Lately I’ve been thinking about faith. It’s hard not to when this winter has built itself so tightly around us, with record-breaking cold (-36 with the wind chill today) and a lot of snow for our place in the world.

The other night, though, I had a dream that the red-winged blackbirds had returned. I felt elated, excited, seeing those bright red epaulets on their glossy wings, hearing their distinctive song.

Faith is the antidote to doubt, writes meditation teacher Joseph Goldstein. It is the willing suspension of disbelief.

How can a writer not love this concept? The clever expansion of a literary term first coined by the Romantic poet Samuel Taylor Coleridge in 1817, referring to the reader’s willingness to accept deviation from reality in order to appreciate an imaginary world.

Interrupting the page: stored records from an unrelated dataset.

K2 O5 Si2 [Pa-3, no. 205] (temperature: 300) was studied in ML-r2SCAN meta-GGA, where its isotope-pure κ_ph at T = 300 K, averaged over directions (BTE, r2SCAN) equals 1.11 W/(m·K).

Estimates, from a fitted model

# ML-estimated static dielectric constant
AgBiMoTeS8 is 20.7
niobium magnesium cadmium oxide (Nb2Mg3CdO9) is 16.2
CaGe(BO3)2 is 8.9
O18Si3Sr4Ta2Zn3 is 14.2
barium manganese ruthenium oxide (Ba2MnRu2O7) (P-42_1m, no. 113) is 19.5
calcium gallium iron oxide (CaGaFeO4) is 13.4
BaMo0.1Si0.9O3 is 9.9
erbium iridium osmium oxide (Er2Ir0.8Os1.2O7) is 16.4
holmium zinc oxide (HoZn2O5) is 11.6
Lu0.8Dy0.2OI is 11.9
bismuth titanium tantalum oxide (BiTiTaO6) is 106
Si0.026Ge0.8694N0.0966Sn0.008 is 18.5
SrYb2Ni2PdO8 is 15.8
cadmium manganese oxide (CdMnO3) is 20.4
Bi12WBr6O18 is 36.0
lanthanum cadmium tin oxide (La2CdSnO6) is 19.3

RbKH2Cl4 in I422, No. 97 by ML-HSEsol → estimated E_gap 6.90 eV
CsPaTa2Br4O6 in P-1, No. 2 by ML-GW (G0W0 from r2SCAN) → estimated E_gap 4.78 eV
AgCa2GaS4 in Cm, No. 8 by ML-evGW0 → estimated E_gap 2.21 eV
RbK4CuAs2 in Cm by ML-HSE06 → estimated E_gap 1.29 eV
CsSbP2S6 in P2_1, No. 4 by ML-HSE06 → estimated E_gap 3.18 eV
BeAl2GeSb4 in I-42m by ML-HSE06+D3 → estimated E_gap 0.64 eV
SrAg4PdAl4Si4O18 in I4_1/amd, No. 141 by ML-HSE06 → estimated E_gap 3.23 eV
C18H10Cl2N2 in P2_1/c, No. 14 by ML-HSE06 → estimated E_gap 2.79 eV
Mg6Be9Ga2Si2Te17 in P2_1, No. 4 by ML-DD-r2SCANH with spin-orbit coupling → estimated E_gap 1.62 eV
Sr2B3Sb2ClO9 in Pnn2, No. 34 by ML-HSE06 → estimated E_gap 4.57 eV
Ba2HfGeO6 in Fm-3m, No. 225 by ML-HSE06 → estimated E_gap 5.80 eV
ordered In0.5Ga0.5Cl2 in Pnma, No. 62 by ML-DD-r2SCANH with spin-orbit coupling → estimated E_gap 5.67 eV
NaGeSb in P6_3mc, No. 186 by ML-HSE06 → estimated E_gap 0.47 eV
Ag7BiTe6S5O in Amm2, No. 38 by ML-HSE06 → estimated E_gap 0.00 eV
Sc6GeC2S3 in C2/m, No. 12 by ML-HSE06 → estimated E_gap 0.00 eV
Ac6In3GaCo2O18 in P-3m1, No. 164 by ML-HSE06 → estimated E_gap 3.69 eV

Approximate values from a learned model for known or invented materials (not calculations).

| Crystal | Space group | System | Theory | Remark | Result |
|---|---|---|---|---|---|
| cesium pentatitanate | P2$_{1}$/m, No. 11 | (100)-oriented surface | ML-r²SCAN+U | - | ionisation energy 4.40 eV |
| Nb$_{2}$Ti$_{10}$C$_{5}$N$_{7}$ | P6$_{3}$/mmc, No. 194 | - | ML-r²SCAN | - | ω$_{p}$ 3.37 eV |
| Hf$_{2}$Ir$_{2}$LaB | P4/mmm, No. 123 | - | ML-r²SCAN | - | predicted bandgap 0.00 eV |
| KSi$_{3}$O$_{4}$F$_{3}$ | C2/m, No. 12 | F vacancy defect | ML-DD-RSH-CAM | further charges may be stable | (0/-) CTL above the VBM 6.19 eV |
| Sn$_{2}$NiF$_{6}$ | Pa$\bar{3}$, No. 205 | - | ML-r²SCAN+U | - | hole effective mass 5.8 m_e |
| CsAlSi3P4 | P21/m | - | ML-r²SCANh | - | ΔH$_{f}$ -0.47 eV/atom |
| HfSiS/antimonene monolayer | - | - | ML-r²SCAN+rVV10 | - | ideal work of separation (unrelaxed) 0.28 J/m² |
| tin(IV) fluoride | P2$_{1}$/c, No. 14 | F self-interstitial | ML-r²SCAN with HSE06 band edges | further charges may be stable | (0/-) CTL above the VBM 2.79 eV |
| CaRhZr$_{4}$ | Cmmm, No. 65 | - | ML-r²SCAN | - | shear modulus G 38.4 GPa |
| non-crystalline Al–Ti–O–N (29.8 at.% Al, 13.4 at.% Ti, 27.3 at.% O and 29.5 at.% N) | - | - | ML-r²SCAN | a learned potential made the glass | dielectric constant κ (static) 15.7 |
| SnAu$_{2}$Te | P2$_{1}$/m, No. 11 | - | ML-r²SCAN, from the Fermi surface | - | mean intraband plasma frequency 4.67 eV |
| InGaP$_{2}$/amorphous B$_{0.6}$Nb$_{0.4}$O$_{1.9}$ interface | - | - | ML-r²SCAN with hybrid band edges | a learned potential made the glass; this method failed a lab check | barrier height for electrons going from InGaP$_{2}$ to B$_{0.6}$Nb$_{0.4}$O$_{1.9}$ 1.12 eV |
| rhombohedral trifluoride-type AlF$_{3}$(01$\bar{1}$2) covered by Au(111) | - | - | ML-r²SCAN+rVV10 with HSE06 band edges | - | electron barrier height 2.30 eV |
| Y$_{3}$SiN | Cmcm, No. 63 | - | ML-r²SCAN | - | shear modulus G 60 GPa |
| InIr$_{6}$Zr$_{5}$ | Immm, No. 71 | - | ML-r²SCAN | - | ω$_{p}$ 3.76 eV |
| In0.8125Ga0.1875As0.9375P0.0625/AlAs0.4375Sb0.5625 on In0.9625Ga0.0375P(001) | - | - | ML-HSE06 + SOC | this method failed a lab check | barrier height for electrons going from In$_{0.8125}$Ga$_{0.1875}$As$_{0.9375}$P$_{0.0625}$ to AlAs$_{0.4375}$Sb$_{0.5625}$ 0.99 eV |
| NpCa$_{2}$K$_{3}$Se$_{6}$ | C2/m, No. 12 | (10$\bar{1}$)-oriented surface, from the bulk band edges | ML-HSE | - | ionisation energy 5.06 eV |
| ZrRu2 on F-terminated diamond(110) | - | - | ML-r²SCAN | - | interfacial energy -3.22 J/m² |
| Al$_{11}$ZnV$_{4}$ | P4/mmm, No. 123 | - | ML-r²SCAN | - | bulk elastic modulus 121 GPa |
| Sr$_{3}$Tl$_{2}$H$_{6}$P$_{6}$O$_{18}$ | P2$_{1}$2$_{1}$2, No. 18 | - | ML-r²SCAN | - | predicted bandgap 4.94 eV |
| Ti$_{5}$Ge$_{2}$ | C2/c, No. 15 | - | ML-r²SCAN | - | predicted bandgap 0.00 eV |
| CuGeIrS4 | Imma | (011) surface | ML-r²SCAN | - | ionisation energy 5.06 eV |
| Y6ScSn5 | Cmmm | (010) surface | ML-r²SCAN | - | work function φ 3.57 eV |
| C$_{8}$H$_{5}$BrO$_{4}$ | P$\bar{1}$, No. 2 | (30$\bar{2}$)-oriented surface, from the bulk band edges | ML-r²SCAN | - | ionisation energy 6.03 eV |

What is more imaginary than dreaming a summer bird back from the swamplands of Florida, into this stark, white terrain.

Fiction, I’ve come to understand, is actually truth.

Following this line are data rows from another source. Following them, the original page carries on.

# Predictions of a model fitted to DFT for real and hypothetical materials (not first-principles results)

ML-r2SCAN run on Sr6AuZn (I4/mmm, No. 139), pair of Sr_Au and Au_Sr antisite defects, charge: 0 finished: energy to exchange two nearby atoms = 1.70 eV
ML-r2SCAN run on Hf6WSb2 (P-62m, No. 189), pair of Hf_W and W_Hf antisite defects, charge: 0 finished: energy to exchange two nearby atoms = 1.16 eV
ML-r2SCAN run on ordered SrMg0.25Zn0.75 (Pmm2, No. 25), pair of Zn_Sr and Sr_Zn antisite defects, charge: 0 finished: energy to exchange two nearby atoms = 1.85 eV
ML-r2SCAN+rVV10 run on 1T-palladium ditelluride, pair of Pd_Te and Te_Pd antisite defects, charge: 0 finished: energy to exchange two nearby atoms = 1.78 eV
Compound	Space group	System	Theory	Remark	Result
LuErO3	P2	-	ML-r2SCAN meta-GGA	-	ε(0) 14
amorphous Zr58Al42 oxynitride with 10% N	-	-	ML-r²SCAN+rVV10	a learned potential made the glass	ΔE_form -3.3 eV/atom
CrGa2	P4/mmm, #123	-	ML-r2SCAN meta-GGA	-	electrical resistivity at 300 K 30 μΩ-cm
Zr2MgAl3	P63/mmc	-	ML-r2SCAN meta-GGA	-	intraband plasma frequency 2.7 eV
CdIn2S4	Imma	-	ML-HSE06, on the structure from r²SCANh	-	optical dielectric constant ε∞ calculated with HSE06 6.3
InAsP (P fraction 0.9375)/GaAsSb (Sb fraction 0.125), strained to GaSb (001)	-	-	ML-HSE06+SOC	this method failed a lab check	valence band offset of InAs0.0625P0.9375 with respect to GaAs0.875Sb0.125 -0.6 eV
F-43m InAs(110)/P-3m1 SrMg2Bi2(0001) stack	-	-	ML-r²SCAN+rVV10	this method failed a lab check	work of separation W_sep 0.7 J/m^2
ReO2F3 (rhenium dioxide trifluoride)	P2_1/c, #14	(110) slab	ML-r²SCAN+rVV10	-	surface energy per unit area 0.2 J/m^2
amorphous Cu59La23Si18 oxynitride with 24% N	-	-	ML-r²SCAN+rVV10	a learned potential made the glass	ΔE_form -2.0 eV/atom
C6H14F5MoS2O2	P-1, #2	-	ML-r²SCAN+rVV10	-	estimated bandgap energy 1.9 eV
Co3RhTi4	P4/mmm, #123	-	ML-r2SCAN meta-GGA	-	intraband plasma frequency 3.8 eV
K2Nb3SbO11	C2/c	neutral O vacancy, O-rich	ML-r2SCAN meta-GGA	-	formation energy E_f 3.1 eV
Zn (zinc)	I4/mmm, #139	isolated Bi impurity	ML-r2SCAN meta-GGA	-	solution energy relative to the elemental solute 1.4 eV
CdO8SrU2	R-3m, #166	-	ML-r2SCAN meta-GGA	-	mh* 1.9 m_0
Bi(0001)/YAlO3(001) interface	-	-	ML-r²SCAN+rVV10 with HSE06 band edges	-	barrier height ΦBn 3.8 eV
Ca2Cu2PSb	P-6m2, #187	(11-20) slab	an ML model of the study of adsorption in HSE06+D4 (starting from r²SCAN's structures)	-	S adsorption energy (HSE06+D4) -1.8 eV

At the ML-HSEsol level, ScTaNi2Sn2 in No. 31 shows an estimated energy gap of 0.5 eV. According to ML-HSE06, yttrium fluoride carbonate in No. 38 has an estimated energy gap of 7.0 eV. According to ML-DD-r2SCANH with spin-orbit coupling, KSrNbSiSnO8 in No. 216 has an estimated energy gap of 5.7 eV. At the ML-HSE06 level, KTbPdO3 in No. 10 (remark: 4f levels left out) shows an estimated energy gap of 2.4 eV. According to ML-HSE06, ordered Cs0.6Li0.4I in No. 62 has an estimated energy gap of 4.9 eV. At the ML-HSE06 level, LiSr2ReO6 in Amm2 shows an estimated energy gap of 3.2 eV. At the ML-HSE06 level, YGaO3 in No. 62 shows an estimated energy gap of 5.9 eV. At the ML-HSE06 level, K5As3O10 in P212121 shows an estimated energy gap of 5.3 eV. According to ML-GW (G0W0@r2SCAN), Ag2SiTe2S in Cmc21 has an estimated energy gap of 1.4 eV. According to ML-HSE06, LuAgMg2S4 in No. 2 has an estimated energy gap of 2.8 eV. At the ML-HSE06 level, Pt4AgAu in No. 12 shows an estimated energy gap of 0.0 eV. According to ML-evGW0, Ca3HfSi5N10 in No. 4 has an estimated energy gap of 5.1 eV. According to ML-HSE06, Na6Sc2As3PSe12 in No. 119 has an estimated energy gap of 1.7 eV. At the ML-HSE06 level, Zr5V2Cu3P8 in No. 8 shows an estimated energy gap of 0.0 eV. At the ML-HSE06 level, Eu2Mo2O7 in R-3m shows an estimated energy gap of 0.0 eV. At the ML-HSE06 level, GeW2AsSe4 in No. 174 shows an estimated energy gap of 1.1 eV. At the ML-HSE06 level, Cu3Al4O9 in No. 12 shows an estimated energy gap of 3.2 eV. According to ML-HSE06, BaBeCoAs2 in No. 215 has an estimated energy gap of 0.3 eV. According to ML-HSE06, C13H20Sr2O5 in No. 15 has an estimated energy gap of 5.8 eV. According to ML-HSE06, Ba3V5O12 in No. 88 has an estimated energy gap of 1.9 eV. According to ML-HSE06, BaNaOs2O8 in No. 12 has an estimated energy gap of 0.5 eV. At the ML-HSE06 level, KTeH·H2O in No. 12 shows an estimated energy gap of 3.4 eV. At the ML model of an optimally tuned hybrid with spin-orbit coupling level, FrRbS in No. 194 shows an estimated energy gap of 3.5 eV. At the ML-HSE06 level, Sr2Ir3AgSn4 in No. 156 shows an estimated energy gap of 0.0 eV. At the ML-HSE06 level, Bi2InS4F in No. 12 shows an estimated energy gap of 2.2 eV. According to ML-DD-RSH-CAM with spin-orbit coupling, BaRaH4 in P4/nmm has an estimated energy gap of 3.4 eV. According to ML-HSE06, K4BaEuBr8 in P-1 has an estimated energy gap of 3.2 eV. At the ML-HSE06 level, Bi4V2O11 in No. 6 shows an estimated energy gap of 3.4 eV. According to ML-HSE06, Ba2PdBi in No. 63 has an estimated energy gap of 0.0 eV. At the ML-DD-RSH-CAM with spin-orbit coupling level, BiRh3S6 in No. 163 shows an estimated energy gap of 0.9 eV. According to ML-HSE06, Tl3P4 in No. 65 has an estimated energy gap of 0.0 eV. According to ML-HSE06, In3HfTe3I in No. 160 has an estimated energy gap of 0.6 eV.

| crystal | symmetry | case | theory | remark | result |
|---|---|---|---|---|---|
| CoPt(001) [P4/mmm]/Cu2SiS3(010) [Cc] stack | - | - | ML-r2SCAN+rVV10 | this method failed a lab check | work of separation 2.34 J/m² |
| CaSiGeO5 | #2 | - | ML-r²SCAN | - | electronic permittivity 3.26 |
| Amm2 KNbO3(010) on Pnma Ca2Si(001) | - | - | ML-r2SCAN+rVV10 | this method failed a lab check | work of separation 1.39 J/m² |
| Er4Zr3S12 | P-1 | (111) surface | ML-r²SCAN | 4f levels left out | ionization potential 6.26 eV |
| amorphous SiO2-Y2O3-MgO (18.5 mol% MgO and 8.7 mol% Y2O3, balance SiO2) | - | - | ML-r²SCAN | a learned potential made the glass | formation energy -3.06 eV/atom |
| Hf5Th2GeOsN2(100) surface | #119 | - | ML-r²SCAN | - | surface energy 1.67 J/m2 |
| Y3Zn gate electrode on amorphous ZrO2 | - | - | ML-r²SCAN | a learned potential made the glass; this method failed a lab check | effective work function 3.59 eV |
| Ce(001) on Si3N4(10−10) (β-silicon nitride structure) | - | - | ML-r2SCAN+rVV10 with HSE06 band edges | - | electron barrier 2.97 eV |
| La4Ca3O9 | #146 | - | ML-r²SCAN | - | electronic permittivity 3.89 |
| W3Nb | #225 | interchange of one Nb atom and one W atom, charge: 0 | ML-r²SCAN | - | energy to exchange two nearby atoms -0.02 eV |
| C(0001) [P63/mmc] on top of SrCO3(100) [Pnma] | - | - | ML-r2SCAN+rVV10 with HSE06 band edges | this method failed a lab check | electron barrier 3.77 eV |
| NiMo7 | #200 | - | ML-r²SCAN | - | resistivity at 300 K 46.1 μΩ cm |
| CaZrO3(001) [Pnma]/RbAu(110) [Pm-3m] heterointerface | - | - | ML-r2SCAN+rVV10 with HSE06 band edges | - | valence offset (film less substrate) -2.85 eV |
| LuSi2 (lutetium disilicide) | #180 | (10-11) facet | ML-r²SCAN | - | surface energy 1.04 J/m2 |
| C4H2KN3O | P21/c | - | ML-r2SCAN+rVV10 | - | hole mass 13.5 m_e |
| Tl2BeSe2 | Ibam | - | ML-HSE | - | electronic permittivity 8.8 |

Surrogate-model predictions for real and hypothetical materials (not simulated directly).

At the ML-r2SCAN+rVV10 level, the LaBr₂F(110) surface (I4/m, tetragonal) shows an IP of 7.59 eV.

And faith, I’ve realized, isn’t trickery.

Convincing ourselves that life is something it isn’t by repeating affirmations over and over again into the mirror like a spell or leaning on new age platitudes isn’t faith, in my opinion.

Rather, this seems more like delusion.

“This suspension is never total,” reads my New York Public Library Literary Companion. “Only a disturbed person would confuse Laurence Olivier, the actor, with Hamlet, the character, but it is sufficient to make theatregoing [and reading] an enjoyable experience.”

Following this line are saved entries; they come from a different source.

ZnSO3 [P-1] was studied in ML-r²SCAN+U shifted to the HSE06 gap, where its ideal solar conversion efficiency of a 0.5 micron thick PV cell without phonon-assisted absorption equals 0 %.
Within ML-r²SCAN+U shifted to the HSE06 gap, triclinic CaNiV₂O₇ [P1̄] is found to have an ideal solar conversion efficiency of a 0.5 micron thick PV cell without phonon-assisted absorption of 0 %.
triclinic C₂₆H₁₀F₂N₄S₂ [P1̄] was studied in ML-r²SCAN+rVV10 shifted to the HSE06 gap, where its ideal solar conversion efficiency of a 0.5 micron thick PV cell without phonon-assisted absorption equals 23 %.
trigonal PbGe₂Te₃ [P3m1] was studied in ML-r²SCAN shifted to the HSE06 gap + spin-orbit coupling, where its ideal solar conversion efficiency of a 0.5 micron thick PV cell without phonon-assisted absorption equals 14 %.
monoclinic C₉H₁₉ClN₂O₂Zn₂Si [Pc] was studied in ML-r²SCAN+rVV10 shifted to the HSE06 gap, where its ideal solar conversion efficiency of a 0.5 micron thick PV cell without phonon-assisted absorption equals 0 %.
Within ML-r²SCAN+rVV10 shifted to the HSE06 gap, monoclinic B₄H₃Cl₂O₃PMg [P2₁/c] is found to have an ideal solar conversion efficiency of a 0.5 micron thick PV cell without phonon-assisted absorption of 0 %.
Within ML-r²SCAN+rVV10 shifted to the HSE06 gap, monoclinic Ga₄SnO₇ [Pc] is found to have an ideal solar conversion efficiency of a 0.5 micron thick PV cell without phonon-assisted absorption of 0 %.
tetragonal BaSr₃Te₃SeO₁₆ [I4cm] was studied in ML-r²SCAN shifted to the HSE06 gap, where its ideal solar conversion efficiency of a 0.5 micron thick PV cell without phonon-assisted absorption equals 0 %.
Within ML-r²SCAN+rVV10 shifted to the HSE06 gap, tetragonal I₈H₈Cl₂HgN₄ [I4₁22] is found to have an ideal solar conversion efficiency of a 0.5 micron thick PV cell without phonon-assisted absorption of 13 %.
monoclinic NaSnGeCl₅ [P2₁] was studied in ML-r²SCAN+rVV10 shifted to the HSE06 gap, where its ideal solar conversion efficiency of a 0.5 micron thick PV cell without phonon-assisted absorption equals 0 %.
LaZn2Ga4O8(GaO3) [Pna21] was studied in ML-r²SCAN shifted to the HSE06 gap, where its ideal solar conversion efficiency of a 0.5 micron thick PV cell without phonon-assisted absorption equals 0 %.
Within ML-r²SCAN+rVV10 shifted to the HSE06 gap, KCrSnS4 [Pm] is found to have an ideal solar conversion efficiency of a 0.5 micron thick PV cell without phonon-assisted absorption of 8 %.
Within ML-r²SCAN shifted to the HSE06 gap, rhombohedral Sr₂AcSbO₆ [R3̄] is found to have an ideal solar conversion efficiency of a 0.5 micron thick PV cell without phonon-assisted absorption of 0 %.
Within ML-r²SCAN+rVV10 shifted to the HSE06 gap, Cs3NaMo2Se8 [I-4] is found to have an ideal solar conversion efficiency of a 0.5 micron thick PV cell without phonon-assisted absorption of 27 %.
Within ML-r²SCAN shifted to the HSE06 gap, orthorhombic SrAl₂SnO₃N₂ [P2₁2₁2₁] is found to have an ideal solar conversion efficiency of a 0.5 micron thick PV cell without phonon-assisted absorption of 0 %.
orthorhombic Y₂TlVO₈ [Cmmm] was studied in ML-r²SCAN shifted to the HSE06 gap, where its ideal solar conversion efficiency of a 0.5 micron thick PV cell without phonon-assisted absorption equals 9 %.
Neural-network predictions for known or invented materials.

MgPd5In2 [I4/mmm] by ML-hybrid DFT (HSE06) -> predicted energy gap 0.00 eV
Bi24Co6Sc6ThY [#6] by ML-DFT (r2SCAN) -> formation enthalpy -0.29 eV/atom
NiSi on amorphous Al2O3 by ML-DFT (r2SCAN) (remark: a learned potential made the glass; this method failed a lab check) -> gate electrode EWF 4.32 eV
P-43m Cu3TaSe4(110) on I-42d MgGeP2(001) by ML-r2SCAN+rVV10 with HSE06 band edges -> barrier height for holes going from Cu3TaSe4 to MgGeP2 -0.19 eV
AcH12Ho3O12 [#174] by ML-DFT (r2SCAN) -> formation enthalpy -2.09 eV/atom
Nd(0001)/CdTe(100) contact by ML-r2SCAN+rVV10 with HSE06 band edges (remark: this method failed a lab check; 4f levels left out) -> n-type barrier height 0.16 eV
CaF4Sb4Sr3Zn4 (010) surface [#19], from the bulk band edges by ML-hybrid DFT (HSE06) -> IP 3.64 eV
Al2Cd3Hf5Hg2In3N15 [#160] by ML-DFT (r2SCAN) -> predicted energy gap 0.36 eV
Au2Zn5Zr4 [#10] by ML-DFT (r2SCAN) -> Drude plasma frequency 3.00 eV
CoSn3Y3 [#12] by ML-DFT (r2SCAN) -> predicted energy gap 0.00 eV
a-Al0.36Mg0.33Hf0.31O1.49 by ML-r2SCAN+rVV10 (remark: a learned potential made the glass) -> Young's modulus (Y) 142 GPa
Bi5Ga6Pr4Se5 [#25] by ML-DFT (r2SCAN) -> electron-phonon resistivity at 300 K 50 μΩ cm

Crystal	Space group	Method	Bulk modulus [GPa]
Mg2SnSe4	Pnma	ML-r²SCAN+rVV10	47.3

Faith is seeing what’s on the stage and understanding that we don’t know how the story will unfold. It’s a balancing act between recognizing what is and being open to what we don’t yet see…

It’s the lesson of the seasons, of the earth, as the late, great Mary Oliver (1935-Jan 2019) explains in Little Summer Poem Touching the Subject of Faith (do follow the link to read the whole gorgeous poem).

… let the immeasurable come.
Let the unknowable touch the buckle of my spine.
Let the wind turn in the trees,
and the mystery hidden in the dirt

swing through the air.
How could I look at anything in this world
and tremble, and grip my hands over my heart?
What should I fear?

One morning
in the leafy green ocean
the honeycomb of the corn’s beautiful body
is sure to be there.

 *   *   *

Maybe spring won’t arrive.

Maybe, as in Doris Lessing’s The Making of the Representative for Planet 8 (or some odds-defying blockbuster movie with great effects and a terrible story) we’ll find ourselves plunged into an ice age.

What will happen then?

The story will continue.

Let the immeasurable come. 

Let the unknowable touch the buckle of my spine.